Strontium can substitute calcium in the trophic web and is incorporated into hydroxyapatite crystals of dental enamel and bone (Comar et al., 1957). On the other hand, ⁸⁷Sr/⁸⁶Sr in tooth enamel is obtained during the animal's youth or teeth mineralization and generally remains as a closed system after its formation (Hillson, 1996). The ⁸⁷Sr/⁸⁶Sr ratio of dental enamel is compared with ⁸⁷Sr/⁸⁶Sr in sediments or rocks from the fossil site and its surroundings; if both ratios coincide, the animal can be classified as local.

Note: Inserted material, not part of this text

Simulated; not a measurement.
{"material": "Sn on Ga₂AsP(001)", "family": "semiconductors under one contact", "design": {"semiconductor": "Ga2AsP", "face": "(001)", "contact": "Sn"}, "name": "Sn on Ga₂AsP(001)", "semiconductor": "Ga2AsP", "semiconductor_face": "(001)", "contact": "Sn", "contact_structure": "white tin", "contact_space_group": "I4_1/amd", "spin": "none, so any magnetic order is left out", "terminating_element": null, "segregated_element": null, "method": "Periodic cells of alternating semiconductor and contact, each with two interfaces and its own orientation of the contact, which takes the strain. The learned potential PET-MAD chose each cell's endings and arrangement. Our DFT code then relaxed all but the semiconductor's middle in r²SCAN (PAW, 480 eV). A barrier joins r²SCAN's Fermi level to the bulk's HSE06 band edges through the electrostatic potential in that middle, with spin–orbit coupling in the valence edge. It and the interface energy are means of the cell's two interfaces. The interface energy is against the bulk semiconductor and the strained contact, whose strain energy is the learned potential's, at the chemical potentials given, which are in the middle of any range that is left free, and against the pure element for any added atoms. That with no reservoir has each cell at the potentials that favour it least, of those that the two crystals allow with the difference between the two mixed elements held as given. A relaxation has settled once its forces are under 0.12 eV/Å and the next step promises under 0.03 eV, or once they are under 0.35 eV/Å and two steps have gained under 0.03 eV.", "check_against_measurements": {"summary": "The calculated electron barriers were compared with 84 published values, for cleanly laid metals and a few silicides on 16 semiconductors, and their difference between two semiconductors under one contact was 0.42 eV off (root mean square), or 0.38 eV without two partly finished cases. Diamond, SiC, GaN and ZnO were then set aside, as their barriers had been 0.6 to 1.2 eV off in separate checks of changing the contact, and on the other eleven it was 0.30 eV off, against 0.58 eV for predicting none, with barriers that were 0.16 eV too low on average, and nearly 0.4 eV on ZnS, ZnTe and CdTe. The difference between two contacts on one III–V crystal was worse than predicting none, and so was that between two nitrides or other such compounds on Si or Ge. On Ge, counting a later comparison, six of the seven contacts that were calculated under 0.35 eV measure 0.49 to 0.60. The ordered alloys, InAs, GaSb, AlSb, AlP, BP, BAs, BeTe, CdSe, the polar faces of CdS, compound contacts on any of these but Si and Ge, hole barriers, interface energies and the effect of changing the face are unchecked.", "properties": {"electron barrier": {"bar": "missed, with an error in a change of 0.42 eV, against a bar of 0.40 and 1.50 for predicting no change, once two partly finished cases are counted", "least_change_taken_as_resolved": "0.45 eV"}}, "failed": {"a barrier's change between two contacts on one III–V crystal": "an error in a change of 0.22 eV, against a bar of 0.40 and 0.17 for predicting no change", "a barrier's change between two nitrides or other such compounds on Si or Ge": "an error in a change of 0.36 eV, against a bar of 0.40 and 0.26 for predicting no change"}}, "notes": ["arsenic's chemical potential is against its layers as r²SCAN relaxed them, which lie much further apart than in grey arsenic", "every interface is clean and at 0 K; the search lets the outer 3 to 4 Å of each crystal mix, which for a reactive metal can take up most or all of the contact, as that may be only 11 Å thick", "the search is short and can miss the lowest arrangement, and the barriers have no image lowering or band bending", "the k-mesh is shifted to leave out the zone's centre, so states at a band's very edge aren't sampled; a negative barrier means that the Fermi level lies in the band, and its size is rough", "VASP supplied the band edges' small steps from the k-mesh to the true extrema, and the spin–orbit shift", "the two mixed elements' chemical potentials differ as the energies of formation of GaAs and GaP do, or as nearly as the contact allows", "Ga₂AsP is an ordered crystal, which stands for the alloy with equal parts"], "caution": "Some of these results are doubtful; see the notes after them.", "electron_barrier_eV": 0.97, "hole_barrier_eV": 0.84, "hse06_band_gap_eV": 1.81, "interface_energy_J_per_m2": 0.4, "interface_energy_with_no_reservoir_J_per_m2": 0.6, "values_are": "means over the cells", "cells_without_a_result": 0, "barrier_standard_error_eV": 0.07, "barrier_standard_error_is": "from the 0.14 eV by which such a contact's cells usually scatter", "chemical_potentials_against_the_elements_eV": {"Ga": -0.44, "As": -0.44, "P": -0.59, "Sn": 0.0}, "cells": [{"contact_face": "(100)", "contact_strains_percent": [2.3, -3.3], "area_angstrom2": 92.7, "formula": "As30Ga54P30Sn44", "electron_barrier_eV": 0.79, "hole_barrier_eV": 1.02, "interface_energy_J_per_m2": 0.42, "k_mesh": [4, 4, 1], "largest_force_eV_per_angstrom": 0.074, "relaxation_settled": true, "thickest_mixed_layer_angstrom": 0.0, "contact_atoms": 44, "contact_atoms_over_3.6_angstrom_from_the_semiconductors": 32, "structure_from_the_learned_potential": {"lattice_angstrom": [[7.861, 3.931, 0.0], [-7.861, 7.861, 0.0], [2.126, -3.364, 41.799]], "species": ["Sn", "Sn", "Sn", "Sn", "Sn", "Sn", "Sn", "Sn", "Sn", "Sn", "Sn", "Sn", "Sn", "Sn", "Sn", "Sn", "Sn", "P", "P", "P", "P", "P", "P", "Ga", "Ga", "Ga", "Ga", "Ga", "Ga", "As", "As", "As", "As", "As", "As", "Ga", "Ga", "Ga", "Ga", "Ga", "Ga", "P", "P", "P", "P", "P", "P", "Ga", "Ga", "Ga", "Ga", "Ga", "Ga", "As", "As", "As", "As", "As", "As", "Ga", "Ga", "Ga", "Ga", "Ga", "Ga", "P", "P", "P", "P", "P", "P", "Ga", "Ga", "Ga", "Ga", "Ga", "Ga", "As", "As", "As", "As", "As", "As", "Ga", "Ga", "Ga", "Ga", "Ga", "Ga", "P", "P", "P", "P", "P", "P", "Ga", "Ga", "Ga", "Ga", "Ga", "Ga", "As", "As", "As", "As", "As", "As", "Ga", "Ga", "Ga", "Ga", "Ga", "Ga", "P", "P", "P", "P", "P", "P", "Ga", "Ga", "Ga", "Ga", "Ga", "Ga", "As", "As", "As", "As", "As", "As", "Sn", "Sn", "Sn", "Sn", "Sn", "Sn", "Sn", "Sn", "Sn", "Sn", "Sn", "Sn", "Sn", "Sn", "Sn", "Sn", "Sn", "Sn", "Sn", "Sn", "Sn", "Sn", "Sn", "Sn", "Sn", "Sn", "Sn"], "cartesian_positions_angstrom": [[2.238, 9.604, -18.722], [-0.784, 10.787, -18.088], [-4.305, 9.295, -16.136], [-0.101, 4.234, -18.117], [0.796, 1.405, -18.082], [-2.887, 7.358, -18.052], [-2.982, 4.215, -18.328], [4.375, 3.836, -17.477], [4.29, 6.283, -16.032], [-0.304, 6.386, -16.062], [0.183, 9.264, -15.859], [1.495, 1.969, -14.163], [-2.098, 9.738, -14.185], [1.96, 5.966, -14.28], [-1.452, 1.999, -14.141], [-5.414, 5.912, -14.15], [-2.428, 5.899, -14.119], [1.97, 3.986, -12.585], [5.895, 3.91, -12.589], [-1.932, 3.935, -12.512], [-5.907, 7.871, -12.523], [2.018, 7.862, -12.541], [-2.014, 7.848, -12.47], [3.933, 3.946, -11.217], [0.035, 3.997, -11.173], [0.018, 7.864, -11.196], [-0.02, 11.742, -11.188], [3.949, 7.814, -11.151], [-3.96, 7.901, -11.125], [0.004, 1.968, -9.803], [0.011, 5.925, -9.732], [-3.932, 5.886, -9.762], [3.926, 2.008, -9.74], [-0.004, 9.812, -9.742], [3.936, 5.87, -9.732], [1.947, 1.974, -8.31], [-1.941, 1.966, -8.312], [-1.974, 5.898, -8.301], [-1.968, 9.832, -8.29], [1.97, 5.898, -8.284], [-5.886, 5.89, -8.299], [1.966, 7.863, -6.958], [-5.897, 7.863, -6.975], [5.901, 3.94, -6.966], [-1.963, 3.928, -6.971], [-1.968, 7.861, -6.964], [1.961, 3.931, -6.964], [-3.93, 3.931, -5.61], [-3.93, 7.862, -5.61], [0.0, 0.0, -5.61], [0.0, 3.931, -5.61], [0.0, 7.862, -5.61], [3.93, 3.931, -5.61], [-3.93, 5.896, -4.171], [-3.93, 9.827, -4.171], [0.0, 1.965, -4.171], [0.0, 5.896, -4.171], [0.0, 9.827, -4.171], [3.93, 5.896, -4.171], [1.965, 9.827, -2.731], [1.965, 1.965, -2.731], [5.896, 5.896, -2.731], [-1.965, 5.896, -2.731], [-1.965, 9.827, -2.731], [1.965, 5.896, -2.731], [1.965, 7.862, -1.39], [-5.896, 7.862, -1.39], [5.896, 3.931, -1.39], [-1.965, 3.931, -1.39], [-1.965, 7.862, -1.39], [1.965, 3.931, -1.39], [-3.93, 3.931, -0.048], [-3.93, 7.862, -0.048], [0.0, 0.0, -0.048], [0.0, 3.931, -0.048], [0.0, 7.862, -0.048], [3.93, 3.931, -0.048], [-3.93, 5.896, 1.39], [-3.93, 9.827, 1.39], [0.0, 1.965, 1.39], [0.0, 5.896, 1.39], [0.0, 9.827, 1.39], [3.93, 5.896, 1.39], [1.965, 9.827, 2.83], [1.965, 1.965, 2.83], [5.896, 5.896, 2.83], [-1.965, 5.896, 2.83], [-1.965, 9.827, 2.83], [1.965, 5.896, 2.83], [1.965, 7.862, 4.172], [-5.896, 7.862, 4.172], [5.896, 3.931, 4.172], [-1.965, 3.931, 4.172], [-1.965, 7.862, 4.172], [1.965, 3.931, 4.172], [-3.93, 3.931, 5.513], [-3.93, 7.862, 5.513], [0.0, 0.0, 5.513], [0.0, 3.931, 5.513], [0.0, 7.862, 5.513], [3.93, 3.931, 5.513], [-3.937, 5.891, 6.956], [-3.934, 9.831, 6.956], [-0.012, 1.957, 6.948], [0.008, 5.899, 6.951], [0.002, 9.826, 6.96], [3.927, 5.894, 6.969], [1.949, 1.969, 8.365], [-1.958, 5.898, 8.366], [-1.967, 9.826, 8.385], [1.964, 9.822, 8.393], [1.96, 5.914, 8.398], [5.897, 5.872, 8.393], [1.935, 3.924, 9.729], [-1.925, 3.927, 9.711], [-1.973, 7.855, 9.726], [-5.892, 7.878, 9.726], [5.9, 3.907, 9.774], [1.955, 7.869, 9.773], [3.875, 3.896, 11.057], [-3.868, 3.934, 11.025], [-3.935, 7.828, 11.062], [-7.818, 7.85, 11.089], [-0.043, 7.85, 11.1], [-0.003, 3.962, 11.108], [3.927, 5.886, 12.44], [3.962, 1.932, 12.551], [-3.9, 5.869, 12.498], [0.044, 9.823, 12.58], [-0.075, 5.917, 12.59], [0.003, 1.96, 12.534], [1.991, 6.366, 14.165], [5.847, 5.449, 14.191], [-1.935, 10.334, 14.278], [2.048, 9.338, 14.288], [-2.065, 6.468, 14.333], [1.972, 1.774, 14.272], [-2.308, 3.943, 15.731], [2.254, 4.074, 15.899], [-1.49, 9.362, 17.017], [1.638, 11.521, 16.311], [-0.85, 0.247, 18.1], [-0.09, 4.342, 17.474], [4.108, 4.609, 18.069], [0.484, 7.202, 17.47], [-4.186, 8.885, 17.961], [-3.891, 6.106, 19.072], [3.453, 7.519, 17.677], [-2.694, 5.607, 21.851], [0.909, 5.284, 21.632], [-6.088, 6.141, 20.965], [3.57, 4.244, 20.948], [-0.993, -0.637, 20.929], [0.174, 7.694, 20.254], [-2.845, 3.101, 20.248], [-2.257, 8.564, 21.59], [0.036, 2.707, 19.877], [2.783, 1.384, 20.843]]}, "structure_relaxed_in_r2scan": {"lattice_angstrom": [[7.861, 3.931, 0.0], [-7.861, 7.861, 0.0], [2.059, -3.318, 41.884]], "species": ["Sn", "Sn", "Sn", "Sn", "Sn", "Sn", "Sn", "Sn", "Sn", "Sn", "Sn", "Sn", "Sn", "Sn", "Sn", "Sn", "Sn", "P", "P", "P", "P", "P", "P", "Ga", "Ga", "Ga", "Ga", "Ga", "Ga", "As", "As", "As", "As", "As", "As", "Ga", "Ga", "Ga", "Ga", "Ga", "Ga", "P", "P", "P", "P", "P", "P", "Ga", "Ga", "Ga", "Ga", "Ga", "Ga", "As", "As", "As", "As", "As", "As", "Ga", "Ga", "Ga", "Ga", "Ga", "Ga", "P", "P", "P", "P", "P", "P", "Ga", "Ga", "Ga", "Ga", "Ga", "Ga", "As", "As", "As", "As", "As", "As", "Ga", "Ga", "Ga", "Ga", "Ga", "Ga", "P", "P", "P", "P", "P", "P", "Ga", "Ga", "Ga", "Ga", "Ga", "Ga", "As", "As", "As", "As", "As", "As", "Ga", "Ga", "Ga", "Ga", "Ga", "Ga", "P", "P", "P", "P", "P", "P", "Ga", "Ga", "Ga", "Ga", "Ga", "Ga", "As", "As", "As", "As", "As", "As", "Sn", "Sn", "Sn", "Sn", "Sn", "Sn", "Sn", "Sn", "Sn", "Sn", "Sn",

When both ratios are different, a look into the ⁸⁷Sr/⁸⁶Sr soil, rock, and plant database can provide evidence for the possible origin of the animal (Flockhart et al., 2015). However, it is known that the variation in bioavailable strontium in an area can be related to different environmental factors (geological and atmospheric) and that it can vary over time in a single region (Tucker et al., 2020). Also, in fossil mammal teeth, diagenetic alterations of Sr can occur mainly in the dentin, enamel-dentin junction, and the first 150–200 μm of enamel (Weber et al., 2021). Nevertheless, diagenetic strontium from teeth enamel can be removed by mechanical or chemical treatments (Tucker et al., 2020; Weber et al., 2021).

Taking these considerations into account, several studies have shown that ⁸⁷Sr/⁸⁶Sr analyses in animal tissue can be used to reconstruct geographic origin, home range, and mobility patterns including migration paths of extinct and extant species (Price et al., 1994; Chamberlain et al., 1997; Hoppe et al., 1999; Hoppe, 2004; Ábelová, 2006; Hoppe and Koch, 2007; Britton et al., 2009; Esker et al., 2019; Wallace et al., 2019; Pérez-Crespo et al., 2020; Marín-Leyva et al., 2021).